Dhoni shooed Simsek away.

He leapt to his feet, touched his toes and punched his partner's gloves, returning to the non-striker's end with a brisk walk. He had been harrowed by back spasms all night and had received several quick fixes, through timeouts, dismissal breaks, and whatnots.

It must have been the growing weight of the monkey on his back.

A few days back, he had played a painstaking 28-ball 25; Chennai squeezed through, but Dhoni struggled, unable to figure out whether to go all-out-attack or pause and slow it down. He chose to wait, but couldn't wriggle out of the hole he had created for himself.

Against Punjab, there were moments when he grappled, but he hung on, and then turned his drooping wrist into an iron fist, twisting the game out from one end of the spectrum to another. On the way, he met Ravichandran Ashwin.

His busy brains snuck inside the red cap, Ashwin was plotting things all along, devising his own ways, poking Dhoni's sides, waiting for him to flinch.

He was in his own zone, as a newly-turned leg-spinner, as a fielder, but above all, as a tactician, itching to set the record straight against a franchise that had refused to retain him.

One of Ashwin's sliders had whizzed off the pitch like a plastic ball on a cemented surface and struck Dhoni on the pads. In the opening game, he had succumbed to the unknown guile of Mayank Markande in a very similar fashion. Unable to read the variation at times, he tends to get into that leg-stump tangle. It's a known chink in his armour.

As far back as in 2007, that's how he had gotten out to Muralitharan's arm-ball in the World Cup.

Against Punjab, the run-rate in question had found its way to reach Mt.15.00. Dhoni hammered the next one to cover. No run.

Dhoni brushed his mid-innings ghosts away, but walked into his last-over demons
Dhoni brushed his mid-innings ghosts away but walked into his last-over demons

At that moment, something snapped.

A flighted dolly floated along, right in 'the Dhoni slot'. He plonked his front foot out, sat on one knee and swiped the ball out, past square leg. Till then, he had had his moments of the odd struggle: nervous pokes, edgy prods, unsure nudges. But he had hung around. He had to squeeze out of that hole again.

The pacers followed, and the floodgates opened. A hard swoosh at Tye through the covers, a chopper-shot off his legs to Mohit Sharma, and suddenly, a full-sleeved MS Dhoni had grown half a decade younger, pulling off one-handed sixes, despite a nagging spine and a raging asking run-rate. Dhoni was holding the game by the scruff of its neck and strangling it. Simsek had been shooed away. He couldn't care less.

Just like the 'slider' though, some chinks stay.

Ashwin, having carried an animated face throughout Dhoni's shenanigans, made a re-entry into the plot.
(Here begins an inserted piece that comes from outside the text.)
Computed values

Calculations on LuNiC2 (P4/nmm) with r2SCAN+rVV10 yield a volume of 10.8 Å3/atom. With MACE-MPA-0 (machine-learned potential), we obtain for Ti4Si2SnPb (P2/m) an isotropic shear modulus μ (Hill approximation) of 18.62 GPa, an isotropic Young's modulus in the Voigt–Reuss–Hill (VRH) scheme of 51.58 GPa, a Poisson's ratio (Voigt–Reuss–Hill average) of 0.385, a longitudinal sound velocity v_l (polycrystalline) of 3.984 km/s, a transverse elastic wave velocity in the polycrystal of 1.721 km/s and an elastic-constant Debye temperature T_D of 217.2 K. With LAK, we obtain for MoSn2O6 (P4_2/mnm) a net magnetic moment μ of 0.22 μB/atom. With r²SCAN, we obtain for La2Mo2C3 (C2/m) (+3% biaxial strain in the (100) plane, other dimensions held) a mean nearest-neighbour distance of 2.247 Å, a shortest La–X distance (X in the first shell) of 2.613 Å and a longest center-to-vertex distance in the La coordination polyhedron of 2.860 Å. Calculations on Zr3TiO8 (I-42m) (+1.6% biaxial strain in the (001) plane) with r²SCAN (remark: doubtful) yield an orientationally averaged effective hole mass (harmonic average) of 1.734 m₀. Calculations on Fe2Pd3Ni3 (Pm) (+1.5% biaxial strain in the (001) plane) with PBEsol+SOC yield a density of states within about 0.2 eV of the Fermi energy of 1.080 states/eV per atom, a maximum site-projected spin moment of 2.784 μ_B and a largest magnitude of the atomic orbital moment μ_L of 0.066 μ_B. Calculations on Al2GaPAs2 (Imm2) with MACE-MPA-0 (machine-learned potential) (remark: without LO-TO splitting) yield a maximum zone-center phonon frequency (no LO-TO splitting) of 396 1/cm. Calculations on gray As (R-3m) (+1.5% uniaxial strain along [11-20]) with HSE06+D3(BJ) yield a total energy per atom referenced to zero strain of 1.695 meV/atom and a σ_uniaxial (tensile > 0) of 1.891 GPa. With r²SCAN, we obtain for YGaB2O6 (R-3) a conduction-band effective mass of 0.66 m₀. With LDA (VWN), we obtain for S (I4/mmm) a density of states within about 0.2 eV of the Fermi energy of 0.328 states/eV per atom and a Fermi velocity averaged over the Fermi surface of 8.754 10⁵ m/s. With r²SCAN, we obtain for CsLaOTe (R3m) a volume of 30.3 Å3/atom. Calculations on TiNb2WCo2 (I4mm) (-1.5% biaxial strain in the (001) plane) with HISS yield a calculated E_gap of 0.00 eV. With WC, we obtain for BaCu (Pnma) (remark: doubtful: it includes the strain energy of another functional's geometry) an E_f of 0.03 eV/atom. With r²SCAN, we obtain for Mn5FePt2Ni8 (P-1) (-2% biaxial strain in the (001) plane) (remark: doubtful: this method may have relaxed the cell to another structure than the given one) a volume of 12.1 Å3/atom. Calculations on CsNaOsO4 (I-4) (+1% uniaxial strain along [001]) with PBEsol yield a total energy per atom referenced to zero strain of 0.053 meV/atom and a σ_uniaxial (tensile > 0) of 0.166 GPa. Calculations on Sr4PdAg3 (R-3m) with HSE06 yield a lowest optical phonon frequency at Γ (imaginary shown as negative) of 43.49 1/cm. Calculations on C7H7Cl2CuN7 (P-1) (at 3 GPa) with rVV10 yield a maximum site-projected spin moment of 0.512 μ_B. With r²SCAN, we obtain for CoIr4Zn (P4/mmm) (on the lattice of CoPt4Zn) (remark: doubtful) an atomic orbital magnetic moment (most magnetic element) of 0.083 μ_B. Calculations on Sn3GeTe4 (P2/c) with PBEsol yield an E_f of -0.23 eV/atom. Calculations on ZnAl2GeN4 (I-42m) with PBEsol yield an isotropic shear modulus μ (Hill approximation) of 108.4 GPa, an isotropic Young's modulus in the Voigt–Reuss–Hill (VRH) scheme of 273.9 GPa, a c11 of 278.1 GPa, a c12 of 149.0 GPa and a c13 of 153.2 GPa. With MACE-MPA-0 (machine-learned potential), we obtain for La4Ag3Au (P4/mmm) (at 2 GPa) a volume of 26.9 Å3/atom. Calculations on Mn2Co3PtNi2 (Pmm2) with MACE-MPA-0 (machine-learned potential) yield a lowest optical phonon frequency at Γ (imaginary shown as negative) of 111.3 1/cm. Calculations on Zr2NbSnS8 (P2/m) with HSE06+D3(BJ) yield an E_f of -1.33 eV/atom. With TPSS, we obtain for FeRh4Si2 (R-3m) a density of states within about 0.2 eV of the Fermi energy of 0.301 states/eV per atom, a DOS spin polarization near E_F of 18.78 % and a maximum site-projected spin moment of 3.057 μ_B.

The idea was clear, make Dhoni's spastic spine stretch - hurl the full ball wide of the off stump to make him reach: he had been troubled by the delivery for a few years, and Ashwin knew it well and good.

The first ball Dhoni faced off the last over, he was offered a glance at what was in store. He seemed to be waiting though. A yorker outside off and Dhoni pounced on it, wringing it out from between backward point and short third man.

Ashwin, Barinder Sran and Yuvraj Singh were stationed, what looked like, within arm's distance of each other, at cover-point, backward point and short third man. Dhoni still managed to pierce the gap.

Not even a shade amused, Ashwin refused to give any leeway, dragging Sran back to deep backward point. Mohit Sharma had clear instructions, and he did not question them. Out came the yorker, away from the radar of Dhoni's swinging Mjolnir, again and again. And again.

Dhoni flinched. The poking on the sides had finally worked. He grimaced, having missed out on the fourth delivery of the final over. Until then, we were cruising in the early 2010s - one delivery pulled us back to 2018. Ashwin must have smiled.

For consolation, (ah yes, for the net run-rate), and also for his own love of that habit of his, he swung the last ball into the cheers. But it was a seemingly detached-looking stroke, a six to long on, effected like a boring chore, a ritual that has a far better place in Indian cricket's history. Dhoni, the batsman, had redeemed himself until the finishing line, but the finisher himself had stumbled and fallen, just short.

It ended with a six. And him, on the losing side.